Use the Accelerated function in Software
In part 1, we made the hardware accelerated function
example(stream &in, stream &out).
In part 2, we created a Vivado hardware design with the accelerator IP included. This makes the function available for your programs.
On this part, that accelerated function is used in a python program.
Refresher 1: What does the function do?
The example function accepts a stream of integers, adds the constant 5 to each value in that stream, and outputs the result. This was the accelerated IP made in Vitis HLS in training 1.
tmp.data = tmp.data.to_int() + 5;
Refresher 2: What does the resulting hardware design look like?
In training 2, the FPGA design was created to allow DMA data exchange between the function and the ARM part of the Zynq
Next step: Load and activate the accelerated design into the FPGA
For the Zynq, the result looks identical than other FPGA designs. It's a set of IPs that are synthesized, Implemented and written to a bitfile.

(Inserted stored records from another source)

DFT results

crystal, symmetry, system, functional, result
L12 Al₃Sc, -, -, LDA, density of states within about 0.4 eV of the Fermi energy 0.303 states/eV per atom
CIn₂La₆O, "P4/mmm, no. 123", "Ba at the La position (BaLa) (next to 2 C), Ba doping level: 3.33%", r2SCAN, density of states within about 0.4 eV of the Fermi energy 0.567 states/eV per atom
MoN₄Nb₂Ti, "P3̄m1, no. 164", -, PBE, density of states within about 0.4 eV of the Fermi energy 0.383 states/eV per atom
RuCo, P3m1, "Fe substituting for Co (site 1 of 4), 25% Fe", r2SCAN, density of states within about 0.4 eV of the Fermi energy 1.073 states/eV per atom; degree of spin polarisation around EF -15.29 %; cell spin magnetic moment 7.301 μB; largest single-site spin moment (m_max) 2.801 μB
CGe₃Si₄, "P4̄3m, no. 215", -, PBEsol, density of states within about 0.4 eV of the Fermi energy 0.092 states/eV per atom
CoNiPt₂Si₄, "Pm, no. 6", "Ag at the Pt position (AgPt) (next to 2 Co, 2 Pt and 6 Si), 25% Ag-doped, at a (001) biaxial strain of +0.5% (ordered structure's axes)", rev-vdW-DF2, density of states within about 0.4 eV of the Fermi energy 0.305 states/eV per atom
InLa₂Sr, "Fm3̄m, no. 225", -, RPBE, density of states within about 0.4 eV of the Fermi energy 1.146 states/eV per atom; single-crystal elastic constant C11 29.77 GPa; single-crystal elastic constant C12 30.11 GPa; single-crystal elastic constant C44 24.05 GPa; maximum zone-centre vibrational frequency of the computational cell 112.0 cm⁻¹
IrNi₃Si₄, "Pm, no. 6", -, PBE, density of states within about 0.4 eV of the Fermi energy 0.296 states/eV per atom
ThB6, Pm-3m, "neutral B vacancy, 28-atom cell", PBEsol, density of states within about 0.4 eV of the Fermi energy 0.185 states/eV per atom
MoN, "P6₃/mmc, no. 194", -, r2SCAN, density of states within about 0.4 eV of the Fermi energy 0.384 states/eV per atom
Hf₃N₅Zr₂, "R3̄m, no. 166", "O at the N position (ON) (site 1 of 3), O doping level: 20%", PBE, density of states within about 0.4 eV of the Fermi energy 0.343 states/eV per atom
MoSi₆W₂, "Fmmm, no. 69", "Nb at the W position (NbW), 1/6 substitution", optB88-vdW, density of states within about 0.4 eV of the Fermi energy 0.179 states/eV per atom
MoSi₄Ti₂W, "Pmm2, no. 25", "Sb at the Si position (SbSi) (next to 2 Mo, 6 Si, 3 Ti and 1 W), Sb doping level: 6.25%", PBE, density of states within about 0.4 eV of the Fermi energy 0.497 states/eV per atom
LaMg₄Si₃, "P4/mmm, no. 123", "Bi at the Si position (BiSi) (8-fold site), 1/12 substitution", PBE+D3(BJ), density of states within about 0.4 eV of the Fermi energy 0.299 states/eV per atom
HfNb₂O₈V, "P2/m, no. 10", -, r2SCAN, density of states within about 0.4 eV of the Fermi energy 0.256 states/eV per atom; degree of spin polarisation around EF 80.31 %; largest single-site spin moment (m_max) 2.023 μB
Pt₃SSe₇Ta, "P3m1, no. 156", "neutral Pt vacancy (VPt) (site 2 of 3), 36-atom simulation cell", PBE+D3(BJ), density of states within about 0.4 eV of the Fermi energy 0.490 states/eV per atom
α′-Ag₃In, -, -, r2SCAN, density of states within about 0.4 eV of the Fermi energy 0.297 states/eV per atom
Al₂C₃Zr₅, "C2/m, no. 12", -, r2SCAN, density of states within about 0.4 eV of the Fermi energy 0.298 states/eV per atom
VMoCoNi3, C2, -, PBE, "density of states within about 0.4 eV of the Fermi energy 0.991 states/eV per atom; energy of mixing ΔE_mix (reference states: VMoNi₄ and VMoCo₄, both in space group C2/m) 6.153 meV/atom"
Ti2GeSi3, C2, "neutral Si vacancy (next to 5 Si and 5 Ti), 36-atom cell", PBE, density of states within about 0.4 eV of the Fermi energy 0.463 states/eV per atom
TaNb2C3, I4/mmm, -, r2SCAN, density of states within about 0.4 eV of the Fermi energy 0.307 states/eV per atom
Ge₂SiSn, "R3m, no. 160", "In at the Sn position (InSn), 1/7 substitution", PBE, density of states within about 0.4 eV of the Fermi energy 0.125 states/eV per atom
Co₂FeO₄, "Fd3̄m, no. 227", -, rSCAN, density of states within about 0.4 eV of the Fermi energy 1.110 states/eV per atom; degree of spin polarisation around EF -9.29 %; largest single-site spin moment (m_max) 3.890 μB
PdZn, R-3m, "neutral Zn vacancy, 32-atom cell", PBE, density of states within about 0.4 eV of the Fermi energy 0.372 states/eV per atom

We're using a PYNQ board, and the way to load the design into the hardware is by using the overlay functions.
For convenience, an alias is created for the DMA parts and the accelerated IP. These are the parts that we'll interact with from the Python code.
Then, the accelerated IP is enabled.
Run the Accelerated Function
Like any function you use, you need to declare the variables that hold input and result.

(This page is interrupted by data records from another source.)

## BaGaNbO5 (C2/c)
DFT-r2SCAN results
mass density: 5.449 g/cc
mean distance to the closest neighbouring atom: 1.978 Å
lattice constant a: 7.076 Å
cell length b: 9.463 Å
length of lattice vector c: 7.559 Å
cell angle beta (conventional cell): 113.8 °

## monoclinic Sr<sub>2</sub>InBiO<sub>6</sub> (C2/m)
DFT-PBEsol results
remark: doubtful
average high-frequency dielectric constant: 5.520
zero-frequency electronic refractive index (directional average): 2.350

## NaIn2I3 (Immm)
DFT-r2SCAN results
V/N: 39.8 Å^3/atom

## tetragonal Cu<sub>2</sub>Co<sub>2</sub>PtNi (P4/mmm), -1% biaxial strain in the (001) plane
EAM (force field) results
V/N: 11.8 Å^3/atom

## Y2InS (R-3m), on the lattice of Sc2InS
DFT-r2SCAN results
c-axis resistivity scaling figure of merit (ρ<sub>0λ</sub>): 18.20 10⁻¹⁶ Ω m²

## trigonal Ti<sub>6</sub>P (P-31m)
PET-OMAD-S (machine-learned potential) results
lowest ω<sub>opt</sub>(Γ) (< 0 if imaginary): 56.96 cm^-1

## cubic LiScNiSi (F-43m), +2.4% biaxial strain in the (001) plane
DFT-r2SCAN results
lowest ω<sub>opt</sub>(Γ) (< 0 if imaginary): 191.7 cm^-1

## trigonal MgZn<sub>2</sub>S<sub>3</sub> (P3m1)
DFT-PBEsol results
second-order elastic constant C<sub>13</sub>: 43.78 GPa
second-order elastic constant C<sub>33</sub>: 127.2 GPa
second-order elastic constant C<sub>44</sub>: 20.85 GPa
polycrystalline Poisson's ratio ν (Hill average): 0.333
v<sub>L</sub> (polycrystal): 5.558 km s⁻¹
transverse sound velocity v<sub>t</sub> of the polycrystalline aggregate: 2.784 km s⁻¹

## monoclinic YCo (P2<sub>1</sub>/m)
DFT-r2SCAN results
lattice constant a: 4.132 Å
cell length b: 3.866 Å
length of lattice vector c: 5.441 Å
mass density: 6.105 g/cc
mean distance to the closest neighbouring atom: 2.527 Å
average distance from Y to its 7 nearest neighbors: 2.958 Å

## tetragonal CsLiI<sub>2</sub> (P4/nmm), +3% uniaxial strain along [001], other dimensions held
DFT-r2SCAN results
lowest ω<sub>opt</sub>(Γ) (< 0 if imaginary): 21.57 cm^-1
average high-frequency dielectric constant: 2.967
zero-frequency electronic refractive index (directional average): 1.723
optical anisotropy Δn (n<sub>e</sub> − n<sub>o</sub>): -0.043

## Pt4CuAgGa2 (Cmmm)
DFT-PBEsol results
bulk elastic modulus: 211 GPa

## MoWAl4 (Cmmm)
DFT-r2SCAN results
theoretical electronic band gap: 0.00 eV

## TiMoSi2 (Pmn21)
DFT-HSE06 results
remark: doubtful: the average over energy may be far from the value at the Fermi level itself, and can even change the other way
N(E) within ~0.2 eV of E<sub>F</sub>: 0.186 states/eV per atom

## tetragonal Sr<sub>3</sub>CaRu<sub>4</sub>P<sub>4</sub> (I4mm)
DFT-r2SCAN results
mass density: 4.837 g/cc
mean distance to the closest neighbouring atom: 2.612 Å
lattice constant a: 5.674 Å
length of lattice vector c: 17.73 Å
average distance from Sr to its 8 nearest neighbors: 3.280 Å
average distance from Ca to its 8 nearest neighbors: 3.138 Å

## AlB2-type MgB2 (P6/mmm)
PET-OMAD-S (machine-learned potential) results
E<sub>f</sub>: -0.14 eV per atom
experimental value: formation enthalpy = -55.66 kJ/mol, or -0.1923 eV/atom (calorimetry)

## tetragonal In<sub>3</sub>P<sub>2</sub>Sb (I-4m2)
TM results
E<sub>f</sub>: -0.08 eV per atom

## tetragonal CdCuOS (P4/nmm)
DFT-PBEsol results
N(E) within ~0.2 eV of E<sub>F</sub>: 0.311 states/eV per atom
isotropic shear modulus μ (Hill approximation): 20.30 GPa
Hill Young's modulus E<sub>H</sub>: 55.53 GPa
second-order elastic constant C<sub>11</sub>: 193.4 GPa
second-order elastic constant C<sub>12</sub>: 100.5 GPa
second-order elastic constant C<sub>13</sub>: 32.27 GPa

## CuAuMnGeSe4 (I-4)
PBEsol+DMFT results
largest persistent d-electron local moment in the paramagnet: 4.483 μB
largest instantaneous d-electron local moment: 4.528 μB

## tetragonal Rb<sub>2</sub>GeF<sub>2</sub>Cl<sub>4</sub> (I4/mmm), on the lattice of Cs2GeF2Cl4
DD-RSH-CAM results
theoretical electronic band gap: 7.41 eV

## tetragonal MgFeO<sub>2</sub> (I4<sub>1</sub>/amd)
OFR2 results
N(E) within ~0.2 eV of E<sub>F</sub>: 0.370 states/eV per atom
near-E<sub>F</sub> spin polarization: -96.11 %
maximum spin magnetic moment on a single atom: 3.579 μB

## Sr2GeN2F2 (P-3m1)
DFT-PBEsol results
second-order elastic constant C<sub>33</sub>: 138.4 GPa
second-order elastic constant C<sub>44</sub>: 3.54 GPa
polycrystalline Poisson's ratio ν (Hill average): 0.405

## Al4AsSb3 (I-42m)
DFT-HSE06 results
m<sub>e</sub>*: 0.24 m₀

## orthorhombic Cu<sub>2</sub>CdVS<sub>2</sub>Se<sub>2</sub> (Fmm2)
DFT-PBEsol results
magnetization M: 0.12 μB/atom

## orthorhombic TiHfCN (Pmm2)
HISS results
theoretical electronic band gap: 0.00 eV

We're using a buffer of 100 unsigned integers here, for both input and output.
Initialise the input buffer with test values
We'll send 100 different values to the function, as test. Each position in the buffer has the value of its index. E.g.: element 14 in the buffer will have a value of 14.
We send the data to the IP by enabling the input DMA. The results are retrieved by enabling the output DMA.

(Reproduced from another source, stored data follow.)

Calculated properties

## Cd3S2Te in P3m1, (11-20) surface, 6.4 Å film
vdW-DF-cx results
remark: doubtful: it includes the strain energy of another functional's geometry
specific surface energy: 0.45 J/m²

## Nb3Cr in Fm-3m, no. 225, (110) face, slab thickness = 6.7 Å
HISS results
remark: doubtful: it includes the strain energy of another functional's geometry
specific surface energy: 2.56 J/m²

## TiMo2Ga2 in P4/mbm, no. 127, (100) face, slab thickness = 10.0 Å
r2SCAN+SOC results
remark: doubtful: it includes the strain energy of another functional's geometry
specific surface energy: 2.76 J/m²

## Cd2Hg2ZnSe5 in I-4m2, (100) surface, 8.5 Å film
Stillinger-Weber (force field) results
specific surface energy: 0.70 J/m²

## Au2GaSn2 in Cmc21, (010) surface, 19.4 Å film
PET-OMat-S (machine-learned potential) results
specific surface energy: 0.43 J/m²

## Ni3CuAl2 in P4/mmm, no. 123, (101) face, slab thickness = 8.2 Å
DFT-LDA results
specific surface energy: 2.87 J/m²

## Y2SbTe in P4/mmm, no. 123, (110) face, slab thickness = 12.2 Å
HISS+SOC results
remark: doubtful: it includes the strain energy of another functional's geometry
specific surface energy: 0.48 J/m²

## Ti3MoN2 in C2/m, no. 12, (100) face, slab thickness = 12.7 Å
HISS results
remark: doubtful: it includes the strain energy of another functional's geometry
specific surface energy: 1.85 J/m²

## Ti5Rh4Pt in P4/mmm, no. 123, (110) face, slab thickness = 4.1 Å
DFT-LDA results
remark: doubtful: it includes the strain energy of another functional's geometry
specific surface energy: 2.43 J/m²

## Pb2CdSnSe4 in R3m, no. 160, (11-20) face, slab thickness = 4.2 Å
PET-OMAD-S (machine-learned potential) results
specific surface energy: 0.21 J/m²

## In2Te in P-3m1, no. 164, (0001) face, slab thickness = 22.1 Å
DFT-LDA results
specific surface energy: 0.51 J/m²

## ZrPtPd2 in Cmcm, no. 63, (001) face, slab thickness = 4.6 Å
EAM (force field) results
specific surface energy: 1.68 J/m²

## ZrCrAlC in P-6m2, no. 187, (11-20) face, slab thickness = 4.6 Å
GGA-PBEsol results
specific surface energy: 2.03 J/m²

## Sr2PtZn in P21/m, no. 11, (010) face, slab thickness = 6.6 Å
r2SCAN+SOC results
remark: doubtful: it includes the strain energy of another functional's geometry
specific surface energy: 0.69 J/m²

## SrLaAgIn in F-43m, no. 216, (110) face, slab thickness = 5.5 Å
HSE results
remark: doubtful: it includes the strain energy of another functional's geometry
specific surface energy: 0.58 J/m²

## Ca3Mg2Al7 in C2/m, (100) surface, 13.8 Å film
HSE03 results
remark: doubtful: it includes the strain energy of another functional's geometry
specific surface energy: 0.84 J/m²

## ordered Mg0.8Zn0.2Se in R3m, no. 160, (11-20) face, slab thickness = 8.3 Å
PET-OMat-S (machine-learned potential) results
specific surface energy: 0.40 J/m²

## HfTiMoCu in P4mm, no. 99, (110) face, slab thickness = 6.9 Å
GGA-PBEsol results
specific surface energy: 2.19 J/m²

## HfPo in P63/mmc, no. 194, (11-20) face, slab thickness = 3.7 Å
HSE results
remark: doubtful: it includes the strain energy of another functional's geometry
specific surface energy: 0.66 J/m²

## ordered SrAuP0.5As0.5 in P-6m2, no. 187, (11-20) face, slab thickness = 6.6 Å
optB88-vdW results
remark: doubtful: it includes the strain energy of another functional's geometry
specific surface energy: 0.95 J/m²

## Ta3Mo in P4/nmm, no. 129, (101) face, slab thickness = 9.4 Å
BEEF-vdW results
remark: doubtful: it includes the strain energy of another functional's geometry
specific surface energy: 2.97 J/m²

## SrMgPd2Ga in I-4m2, (100) surface, 6.3 Å film
DFT-LDA results
remark: doubtful: it includes the strain energy of another functional's geometry
specific surface energy: 1.09 J/m²

## V2SnO6 in P-31m, (11-20) surface, 7.3 Å film
SevenNet-l3i5 (machine-learned potential) results
specific surface energy: 1.01 J/m²

## ordered Cs0.5Rb0.5LaO2 in P-6m2, no. 187, (11-20) face, slab thickness = 5.6 Å
r2SCAN+D4 results
specific surface energy: 0.86 J/m²

## ZrFe4Si2 in P42/mnm, (100) surface, 10.3 Å film
DFT-LDA results
remark: doubtful: it includes the strain energy of another functional's geometry
specific surface energy: 3.26 J/m²

## SrCoSi in P4/nmm, (100) surface, 7.7 Å film
HSE results
remark: doubtful: it includes the strain energy of another functional's geometry
specific surface energy: 1.23 J/m²

## CaPdBi in Pnma, no. 62, (100) face, slab thickness = 11.1 Å
PET-OMat-S (machine-learned potential) results
specific surface energy: 0.65 J/m²

## Y2Cr2CSi2 in C2/m, (100) surface, 12.8 Å film
SevenNet-0 (machine-learned potential) results
specific surface energy: 2.09 J/m²

## CaYCu2Ga4 in Amm2, no. 38, (010) face, slab thickness = 10.6 Å
HSE results
remark: doubtful: it includes the strain energy of another functional's geometry
specific surface energy: 1.21 J/m²

## KNaGdTaO5 in P4/nmm, no. 129, (100) face, slab thickness = 8.5 Å
GGA-PBEsol results
specific surface energy: 0.73 J/m²

## Ag3Cu7 in P4/mmm, (101) surface, 5.6 Å film
PET-OMAD-S (machine-learned potential) results
specific surface energy: 1.61 J/m²

## mu-Nb6Ni7, (10-11) face, slab thickness = 8.2 Å
GGA-PBEsol results
specific surface energy: 2.83 J/m²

That's it. We've now executed the hardware accelerated function one time. It returned the 100 processed elements. We're showing the first 10 for evaluation.
The example functionality (add 5 to a number) is intentionally kept simple. It allows to focus on the techniques.
Actual speed gain is possible for complex transformations, such as image processing.
Resizing an image from 3840x2160 to 1920x1080 using the OpenCV
resize() function implemented in FPGA on my Zynq runs 4 times faster (250 ms) than the same OpenCV
resize() function running as software on the ARM (1 second).
What I learned by doing this tutorial, is that the whole cycle has become more stable and integrated.
Vitis HLS and Vivado, version 2020.2, work well together. And PYNQ's examples with DMA now work reliably.